The generally-reviled Digital Millennium Copyright Act (DMCA) has long been applied to apps out on the Android Market/Play Store. Sometimes, the complaints are legitimate, sometimes not. However, a recent thread on the android-developers Google Group suggests that there is may be a significant flaw in the system and how Google is handling it.

The DMCA uses a notice and counter-notice system. A notice causes someone like Google to block access to purportedly infringing material; the counter-notice requires the block to be revoked. However, section 512(g)(2)(C) of the DMCA provides a loophole for the party filing the notice:

unless [the service provider’s, e.g., Google’s] designated agent first receives notice from the person who submitted the notification under subsection (c)(1)(C) that such person has filed an action seeking a court order to restrain the subscriber from engaging in infringing activity relating to the material on the service provider’s system or network.

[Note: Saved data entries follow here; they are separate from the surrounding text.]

Simulation summary

Q: What does SevenNet-l3i5 (machine-learned potential) give for CuPtNiGa (F-43m)?
A: The average volume per atom is 13.3 Å3/atom.

Task: estimate the MACE-MPA-0 (machine-learned potential) result for CsSnI2Br perovskite (P4/mmm).
Answer: lowest zone-center optical phonon frequency (negative if imaginary) -56.74 cm^-1

Task: estimate the PW91 result for MnNiGeSn (F-43m).
Answer: total magnetic moment per atom 1.09 μB/atom

Task: estimate the DFT (PBEsol) result for Li6Hf2O7 (C2/c).
Answer: calculated direct band gap 4.323 eV

Task: estimate the r2SCAN meta-GGA result for MnFePd3Ni3 (P-4m2).
Answer: calculated band-gap energy 0.00 eV

Task: estimate the DFT-LDA result for MgZnP2C2 (Pmm2).
Answer: formation enthalpy 0.27 eV atom⁻¹

Task: estimate the DFT (PBEsol) result for WNb5 (P2/m).
Answer: ρ 10.50 g/cc, mean nearest-neighbour (NN) spacing 2.787 Å, lattice parameter a 2.808 Å, length of lattice vector b 4.575 Å, c-axis length 7.982 Å and interaxial angle β in the conventional cell 90.10 deg

Task: estimate the DFT (PBE) result for Co3NiSi4 (R3) (under 3 GPa).
Answer: density of electronic states g(E) within roughly 0.2 eV on either side of the Fermi level 0.386 states/eV per atom

Q: What does HSE06 hybrid DFT give for YGdCuO4 (Cmcm)?
A: The largest on-site spin moment is 6.854 μ_B.

Q: What does DFT (PBE) give for manganese aluminum boride MAB phase (ε_[100] = +1.2%, uniaxial)?
A: The average volume per atom is 9.1 Å3/atom.
Experimentally, unstrained Mn2AlB2 (Cmmm) has a volume of 9.35 Å³/atom (diffraction).

Task: estimate the SevenNet-l3i5 (machine-learned potential) result for HfNbO4 (P21/c).
Answer: lowest zone-center optical phonon frequency (negative if imaginary) 69.77 cm^-1

Q: What does RPBE give for face-centered cubic copper?
A: The bulk modulus B_0 is 121 GPa.
Experimentally, it has a bulk modulus of 131 GPa.

Task: estimate the r2SCAN meta-GGA result for bismuth oxide (Fdd2).
Answer: calculated direct band gap 2.831 eV
As measured, Bi2O3 (β, tetragonal, P-421c) has a band gap of 2.58 eV.

Q: What does PET-OMat-S (machine-learned potential) give for Fe2CoZn (P4/mmm)?
A: The lowest zone-center optical phonon frequency (negative if imaginary) is 168.1 cm^-1.

Q: What does DFT (PBEsol) give for SbB2P3 (P3m1)?
A: The density of electronic states g(E) within roughly 0.2 eV on either side of the Fermi level is 0.174 states/eV per atom.

Q: What does MACE-MPA-0+D3(BJ) (machine-learned potential) give for Ga2InAl2N5 (R3m)?
A: The average volume per atom is 9.6 Å3/atom.

Q: What does r2SCAN meta-GGA give for rock-salt lanthanum nitride ([110]–[001] shear strain: +3%)?
A: The calculated band-gap energy is 0.22 eV.

Task: estimate the RPBE+D3 result for hcp Li (P63/mmc).
Answer: average volume per atom 20.1 Å3/atom
Experiment gives it a volume of 21.34 Å³/atom (78 K, diffraction).

Q: What does DFT-LDA give for ilmenite (TiFeO3) (+2.4% (0001) biaxial strain)?
A: The total magnetic moment per atom is 0.80 μB/atom.

Task: estimate the rVV10 result for Ni8CO (P4/mmm) (no spin).
Answer: density of electronic states g(E) within roughly 0.2 eV on either side of the Fermi level 1.506 states/eV per atom

Task: estimate the PET-OMAD-S (machine-learned potential) result for δ-HAlO2 (Pmn21).
Answer: average volume per atom 7.0 Å3/atom
When HAlO2 (Pmn21) is measured, the volume is 7.05 Å³/atom (diffraction).

Task: estimate the DFT (PBEsol) result for a 2D sheet of PbCdBr4.
Answer: VBM depth below vacuum 6.68 eV

Q: What does vdW-DF-cx give for MoRhCo2 (P3m1) (remark: doubtful: it includes the strain energy of another functional's geometry)?
A: The formation enthalpy is 0.09 eV atom⁻¹.

Q: What does PET-OMat-S (machine-learned potential) give for La2RuScO6 (P4/mmm) (under 3 GPa)?
A: The average volume per atom is 12.8 Å3/atom.

Q: What does DFT (PBEsol) give for CdMnS2 (Cm) (uniaxially strained by -2.4% along [010], zero transverse strain)?
A: The mean nearest-neighbour (NN) spacing is 2.372 Å, the shortest S–neighbor distance in the first coordination shell is 2.333 Å and the distance from sulfur to the furthest atom in its first coordination sphere is 2.503 Å.

Q: What does r2SCAN meta-GGA give for Sc2GaAlSe6 (Cm)?
A: The mean radius of the first coordination shell around the selenium site is 2.574 Å.

Q: What does SevenNet-0 (machine-learned potential) give for YScN2 (C2/m) (uniaxially strained by +1.6% along [100], zero transverse strain)?
A: The elastic strain energy is 3.354 meV/atom and the axial stress under uniaxial loading (tensile positive) is 5.065 GPa.

Task: estimate the PET-OMat-S (machine-learned potential) result for a 2D sheet of carbon (+4.8% in-plane biaxial strain).
Answer: elastic strain energy 137.6 meV/atom and average in-plane stress σ_2D (+ tensile, − compressive) 15.67 N/m

Q: What does PET-MAD-S 1.6 (machine-learned potential) give for Hf5Zr5Pt6 (Amm2)?
A: The formation enthalpy is -0.90 eV atom⁻¹.

Task: estimate the PET-OMat-S (machine-learned potential) result for a 2D sheet of hafnium disulfide (uniaxial ε = -1% along the shortest lattice translation).
Answer: elastic strain energy 0.888 meV/atom and σ_2D (uniaxial, tensile positive) -0.745 N/m

Task: estimate the PET-MAD-S 1.6 (machine-learned potential) result for PbSi5N8 (Pm) (remark: without LO-TO splitting).
Answer: highest optical phonon frequency at Γ 1021 cm^-1

Q: What does DFT (PBEsol) give for Hf4Zr3Sn (Pmm2) (ε_[010] = -1%, uniaxial)?
A: The average volume per atom is 21.7 Å3/atom.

Computed values

With PBEsol, we obtain for the HfMoN₂ (11-20) surface (space group P-6m2) (thickness t = 8.8 Å) a surface energy per unit area of 2.38 J/m^2.

With revPBE+D3(BJ), we obtain for a substitutional mercury impurity at the silver site (next to 3 Br and 3 Cl) in Ag₃ClBr₂ (space group P-3m1) (1 out of 12) (remark: doubtful) a M_tot per cell of 0.107 Bohr magnetons and a highest spin moment of any atom of 0.057 Bohr magnetons.

With PBE+D3, we obtain for a neutral In vacancy (site 4 of 4) in In5Ga3N8 (space group P-4) (32-atom cell) a M_tot per cell of 3 Bohr magnetons and a highest spin moment of any atom of 0.749 Bohr magnetons.

With rev-vdW-DF2, we obtain for WMoTe4 (space group Pmmn) (remark: doubtful) a reciprocal of the direction-averaged inverse hole effective mass of 1.490 mₑ.

With HSE06, we obtain for neutral selenium on the phosphorus site in a sheet of MnP₂GeSe₆ (calculated in a cell of 30 atoms) (remark: doubtful) a CBM depth below vacuum of 5.26 eV.

With PBE, we obtain for Cr₂AgTe₄ (space group I4₁/amd) a DOS within ~0.4 eV of EF of 0.310 states/eV per atom, a spin polarization P close to the Fermi level of 33.76 % and a highest spin moment of any atom of 3.422 Bohr magnetons.

Calculations on the (0001) surface of HfC (space group P63/mmc) (9.3 Å film) with WC (remark: doubtful: it includes the strain energy of another functional's geometry) yield a surface energy per unit area of 1.81 J/m^2. In the lab, HfC (phase not stated) shows a mean surface energy of 2.13 J/m² (1723 K, multiphase equilibrium).

With PBEsol, we obtain for the Rb₂Se₃ (110) surface (space group Cmc2₁) (thickness t = 12.5 Å) a VBM depth below vacuum of 3.95 eV.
First-principles data

At the r²SCAN level, LiIn2SbTe2 in I-4m2 (+1.5% biaxial strain in the (110) plane, other dimensions held) (remark: without LO-TO splitting) shows a highest Γ-point phonon frequency of 289 1/cm.
At the PBEsol level, tetragonal Ta4AlW5 in P4/mmm ((001) biaxial strain, ε = -0.5%) (remark: without LO-TO splitting) shows a highest Γ-point phonon frequency of 351 1/cm.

hydroxyl-covered monoclinic HfO<sub>2</sub>(-111) with OH densities of 2.3 nm⁻² (terminal) and 2.3 nm⁻² (bridging), surface Hf atom (bonded to 6 O, and to O of the adsorbate; 2.0 Å below the adsorbate-free surface's top heavy atom) beside the adsorbed product of the step O-HfI3* + H2O → O-HfI2(OH)* + HI (earlier: HfI4 binds at O-H and loses I as HI), coverage 0.76 per nm² | PBEsol ΔSCF on r2SCAN+rVV10 geometries (remark: its lab check passed, but had no case like this; its calibration, in a metal, may not carry over; the product may have lower forms; less sure for a transition metal in a compound) | Hf 4f7/2 core ionization energy (relative to the vacuum level of the surface with no adsorbate, calibrated using one experimental peak): 21.04 eV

{"formula": "Li₄O₅Se", "sg": "C2/c", "case": "free carriers (electrons)", "xc": "HSE06 + SOC", "S (600 K, doping 1e+18 cm⁻³) [uV/K]": -544, "S (600 K, doping 1e+19 cm⁻³) [uV/K]": -347, "S (600 K, doping 1e+20 cm⁻³) [uV/K]": -164, "S (600 K, doping 1e+21 cm⁻³) [uV/K]": -47}
{"formula": "SbF5", "sg": "C2/c", "case": "electrons", "xc": "HSE06 + SOC", "S (600 K, doping 1e+18 cm⁻³) [uV/K]": -560, "S (600 K, doping 1e+19 cm⁻³) [uV/K]": -363, "S (600 K, doping 1e+20 cm⁻³) [uV/K]": -177, "S (600 K, doping 1e+21 cm⁻³) [uV/K]": -55}
{"formula": "HfS₈Zr₃", "sg": "R-3m", "case": "holes", "xc": "HSE06 + SOC", "S (600 K, doping 1e+18 cm⁻³) [uV/K]": 679, "S (600 K, doping 1e+19 cm⁻³) [uV/K]": 481, "S (600 K, doping 1e+20 cm⁻³) [uV/K]": 284, "S (600 K, doping 1e+21 cm⁻³) [uV/K]": 108}
{"formula": "PtSnSe4", "sg": "C2/m", "case": "holes", "xc": "r2SCAN + SOC", "remark": "The undoped crystal's own electrons and holes change the coefficient by 10 μV/K or more up to 10¹⁹ per cm³ at 900 K, and the second set's often at heavier doping and lower temperature too. Those values hang on the gap, and on giving electrons and holes the same relaxation time. r2SCAN usually makes a gap too narrow. HSE06 gives these bands a gap of 0.99 eV", "S (600 K, doping 1e+18 cm⁻³) [uV/K]": 504, "S (600 K, doping 1e+19 cm⁻³) [uV/K]": 315, "S (600 K, doping 1e+20 cm⁻³) [uV/K]": 144, "S (600 K, doping 1e+21 cm⁻³) [uV/K]": 58}
{"formula": "Ba₃Cu₂O₅S₂Sc₂", "sg": "I4/mmm", "case": "holes", "xc": "HSE06 + SOC", "S (600 K, doping 1e+18 cm⁻³) [uV/K]": 661, "S (600 K, doping 1e+19 cm⁻³) [uV/K]": 463, "S (600 K, doping 1e+20 cm⁻³) [uV/K]": 265, "S (600 K, doping 1e+21 cm⁻³) [uV/K]": 78}
{"formula": "thallous dihydrogen phosphate (TlH₂PO₄)", "sg": "P2₁/c", "case": "free carriers (electrons)", "xc": "r2SCAN + SOC", "S (600 K, doping 1e+18 cm⁻³) [uV/K]": -649, "S (600 K, doping 1e+19 cm⁻³) [uV/K]": -451, "S (600 K, doping 1e+20 cm⁻³) [uV/K]": -253, "S (600 K, doping 1e+21 cm⁻³) [uV/K]": -78}
{"formula": "In(NO3)3", "sg": "Cc", "case": "electrons", "xc": "HSE06 + SOC", "remark": "The electrons are so heavy that they may hop rather than move in bands, which the calculation assumes", "S (600 K, doping 1e+18 cm⁻³) [uV/K]": -797, "S (600 K, doping 1e+19 cm⁻³) [uV/K]": -598, "S (600 K, doping 1e+20 cm⁻³) [uV/K]": -400, "S (600 K, doping 1e+21 cm⁻³) [uV/K]": -197}
{"formula": "Ba₃O₆Sb₂", "sg": "P-1", "case": "free carriers (electrons)", "xc": "r2SCAN + SOC", "S (600 K, doping 1e+18 cm⁻³) [uV/K]": -707, "S (600 K, doping 1e+19 cm⁻³) [uV/K]": -508, "S (600 K, doping 1e+20 cm⁻³) [uV/K]": -310, "S (600 K, doping 1e+21 cm⁻³) [uV/K]": -114}
{"formula": "AsNdORu", "sg": "P4/nmm", "case": "free carriers (electrons)", "xc": "HSE06", "S (600 K, doping 1e+18 cm⁻³) [uV/K]": 2, "S (600 K, doping 1e+19 cm⁻³) [uV/K]": 3, "S (600 K, doping 1e+20 cm⁻³) [uV/K]": 3, "S (600 K, doping 1e+21 cm⁻³) [uV/K]": 5}
{"formula": "Mg₂O₈Te₃", "sg": "C2/c", "case": "holes", "xc": "HSE06 + SOC", "S (600 K, doping 1e+18 cm⁻³) [uV/K]": 722, "S (600 K, doping 1e+19 cm⁻³) [uV/K]": 523, "S (600 K, doping 1e+20 cm⁻³) [uV/K]": 326, "S (600 K, doping 1e+21 cm⁻³) [uV/K]": 132}
{"formula": "scandium(III) bromide (ScBr₃)", "sg": "R-3", "case": "free carriers (electrons)", "xc": "r2SCAN + SOC", "S (600 K, doping 1e+18 cm⁻³) [uV/K]": -822, "S (600 K, doping 1e+19 cm⁻³) [uV/K]": -623, "S (600 K, doping 1e+20 cm⁻³) [uV/K]": -425, "S (600 K, doping 1e+21 cm⁻³) [uV/K]": -225}
{"formula": "Cd₄MgS₅", "sg": "R3m", "case": "holes", "xc": "r2SCAN + SOC", "S (600 K, doping 1e+18 cm⁻³) [uV/K]": 653, "S (600 K, doping 1e+19 cm⁻³) [uV/K]": 455, "S (600 K, doping 1e+20 cm⁻³) [uV/K]": 261, "S (600 K, doping 1e+21 cm⁻³) [uV/K]": 113}
{"formula": "Ga₄LiY", "sg": "P-6m2", "case": "holes", "xc": "r2SCAN + SOC", "remark": "The undoped crystal's own electrons and holes change the coefficient by 10 μV/K or more up to 10²⁰ per cm³ at 300 K, up to 10²⁰ at 600 K and up to 10²⁰ at 900 K, and the second set's often at heavier doping and lower temperature too. Those values, of which some even have their sign reversed, hang on the overlap, and on giving electrons and holes the same relaxation time. r2SCAN can close a real gap. HSE06 gives these bands no gap", "S (600 K, doping 1e+18 cm⁻³) [uV/K]": -26, "S (600 K, doping 1e+19 cm⁻³) [uV/K]": -25, "S (600 K, doping 1e+20 cm⁻³) [uV/K]": -20, "S (600 K, doping 1e+21 cm⁻³) [uV/K]": 30}
{"formula": "half-Heusler BiPdSc", "case": "holes", "xc": "HSE06 + SOC", "S (600 K, doping 1e+18 cm⁻³) [uV/K]": 41, "S (600 K, doping 1e+19 cm⁻³) [uV/K]": 146, "S (600 K, doping 1e+20 cm⁻³) [uV/K]": 141, "S (600 K, doping 1e+21 cm⁻³) [uV/K]": 42}
{"formula": "Ca4P6N12S", "sg": "I-43m", "case": "holes", "xc": "r2SCAN + SOC", "S (600 K, doping 1e+18 cm⁻³) [uV/K]": 796, "S (600 K, doping 1e+19 cm⁻³) [uV/K]": 598, "S (600 K, doping 1e+20 cm⁻³) [uV/K]": 400, "S (600 K, doping 1e+21 cm⁻³) [uV/K]": 207}
{"formula": "GePtS₂Se", "sg": "C2/m", "case": "free carriers (electrons)", "xc": "HSE06 + SOC", "S (600 K, doping 1e+18 cm⁻³) [uV/K]": -470, "S (600 K, doping 1e+19 cm⁻³) [uV/K]": -276, "S (600 K, doping 1e+20 cm⁻³) [uV/K]": -115, "S (600 K, doping 1e+21 cm⁻³) [uV/K]": -72}
{"formula": "AlSiP3", "sg": "Pnma", "case": "holes", "xc": "r2SCAN + SOC", "remark": "The undoped crystal's own electrons and holes change the coefficient by 10 μV/K or more up to 10¹⁸ per cm³ at 600 K and up to 10¹⁹ at 900 K, and the second set's often at heavier doping and lower temperature too. Those values hang on the gap, and on giving electrons and holes the same relaxation time. r2SCAN usually makes a gap too narrow. HSE06 gives these bands a gap of 0.87 eV", "S (600 K, doping 1e+18 cm⁻³) [uV/K]": 442, "S (600 K, doping 1e+19 cm⁻³) [uV/K]": 389, "S (600 K, doping 1e+20 cm⁻³) [uV/K]": 197, "S (600 K, doping 1e+21 cm⁻³) [uV/K]": 38}
{"formula": "sodium tellurate(IV) (Na₂TeO₃)", "sg": "P2₁/c", "case": "holes", "xc": "HSE06 + SOC", "S (600 K, doping 1e+18 cm⁻³) [uV/K]": 638, "S (600 K, doping 1e+19 cm⁻³) [uV/K]": 440, "S (600 K, doping 1e+20 cm⁻³) [uV/K]": 246, "S (600 K, doping 1e+21 cm⁻³) [uV/K]": 78}
{"formula": "Ag₂BaF₂Se₂Sr", "sg": "P4mm", "case": "holes", "xc": "HSE06 + SOC", "S (600 K, doping 1e+18 cm⁻³) [uV/K]": 620, "S (600 K, doping 1e+19 cm⁻³) [uV/K]": 423, "S (600 K, doping 1e+20 cm⁻³) [uV/K]": 234, "S (600 K, doping 1e+21 cm⁻³) [uV/K]": 96}
{"formula": "Nb₃O₆Ti", "sg": "R-3", "case": "holes", "xc": "r2SCAN+U + SOC", "remark": "The undoped crystal's own electrons and holes change the coefficient by 10 μV/K or more up to 10¹⁸ per cm³ at 600 K and up to 10²⁰ at 900 K, and the second set's often at heavier doping and lower temperature too. Those values hang on the gap, and on giving electrons and holes the same relaxation time. HSE06 gives these bands a gap of 1.36 eV", "S (600 K, doping 1e+18 cm⁻³) [uV/K]": 509, "S (600 K, doping 1e+19 cm⁻³) [uV/K]": 531, "S (600 K, doping 1e+20 cm⁻³) [uV/K]": 337, "S (600 K, doping 1e+21 cm⁻³) [uV/K]": 140}
{"formula": "K2CdP2O7", "sg": "C2/c", "case": "electrons", "xc": "r2SCAN + SOC", "S (600 K, doping 1e+18 cm⁻³) [uV/K]": -500, "S (600 K, doping 1e+19 cm⁻³) [uV/K]": -304, "S (600 K, doping 1e+20 cm⁻³) [uV/K]": -129}
{"formula": "silver thioaluminate (AgAlS₂)", "sg": "R-3m", "case": "free carriers (electrons)", "xc": "r2SCAN + SOC", "S (600 K, doping 1e+18 cm⁻³) [uV/K]": -610, "S (600 K, doping 1e+19 cm⁻³) [uV/K]": -413, "S (600 K, doping 1e+20 cm⁻³) [uV/K]": -221, "S (600 K, doping 1e+21 cm⁻³) [uV/K]": -73}
{"formula": "Cr₂K₂O₈Pb", "sg": "R-3m", "case": "free carriers (electrons)", "xc": "r2SCAN + SOC", "S (600 K, doping 1e+18 cm⁻³) [uV/K]": -677, "S (600 K, doping 1e+19 cm⁻³) [uV/K]": -478, "S (600 K, doping 1e+20 cm⁻³) [uV/K]": -280, "S (600 K, doping 1e+21 cm⁻³) [uV/K]": -98}
{"formula": "lanthanum yttriate (LaYO₃)", "sg": "Imma", "case": "free carriers (electrons)", "xc": "HSE06 + SOC", "S (600 K, doping 1e+18 cm⁻³) [uV/K]": -558, "S (600 K, doping 1e+19 cm⁻³) [uV/K]": -361, "S (600 K, doping 1e+20 cm⁻³) [uV/K]": -178, "S (600 K, doping 1e+21 cm⁻³) [uV/K]": -71}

IOW, if the person filing the notice says that they are suing the purported infringer, access must be blocked again, with no actual provisions anywhere to undo the final block.

Also, much of the details of the implementation of the notice, counter-notice, and the filed-action claim are left up to the “service provider”, which is Google in the case of the Play Store.

According to the person who started the android-developers thread, Google received a DMCA notice, received the counter-notice, and then received a filed-action claim, thereby blocking the person’s apps. However, there is no evidence, from Google or anyone else, that the entity filing the notice actually has “filed an action seeking a court order to restrain the subscriber from engaging in infringing activity relating to the material on the service provider’s system or network”.

This, alas, seems all too plausible.

Perhaps someday laws like this will be rescinded, or amended to put penalties on fraudulent filings. Or, perhaps a few class action suits to stop DMCA-based racketeering will help, courtesy of RICO laws and treble damages.

Until then, developers will be at risk of app distributors who fail to require adequate documentation of DMCA-related court filings, let alone fail to pass that documentation along to the affected party.

I have been advising, for nearly four years, that developers have multiple means of distribution. DMCA trolls make that all the more important, particularly for free apps. Putting all your eggs in the Play Store basket makes it that much easier for trolls to make an omelet. Whether you go with multiple “app stores” (e.g., also list in Amazon AppStore), multi-national self-distribution, or both, you make it that much more difficult for trolls to completely shut you down.

This is another reason for directing your marketing efforts to your own Web site, rather than straight to a Play Store listing. In case of trolls, you can point your Web site to other points of distribution.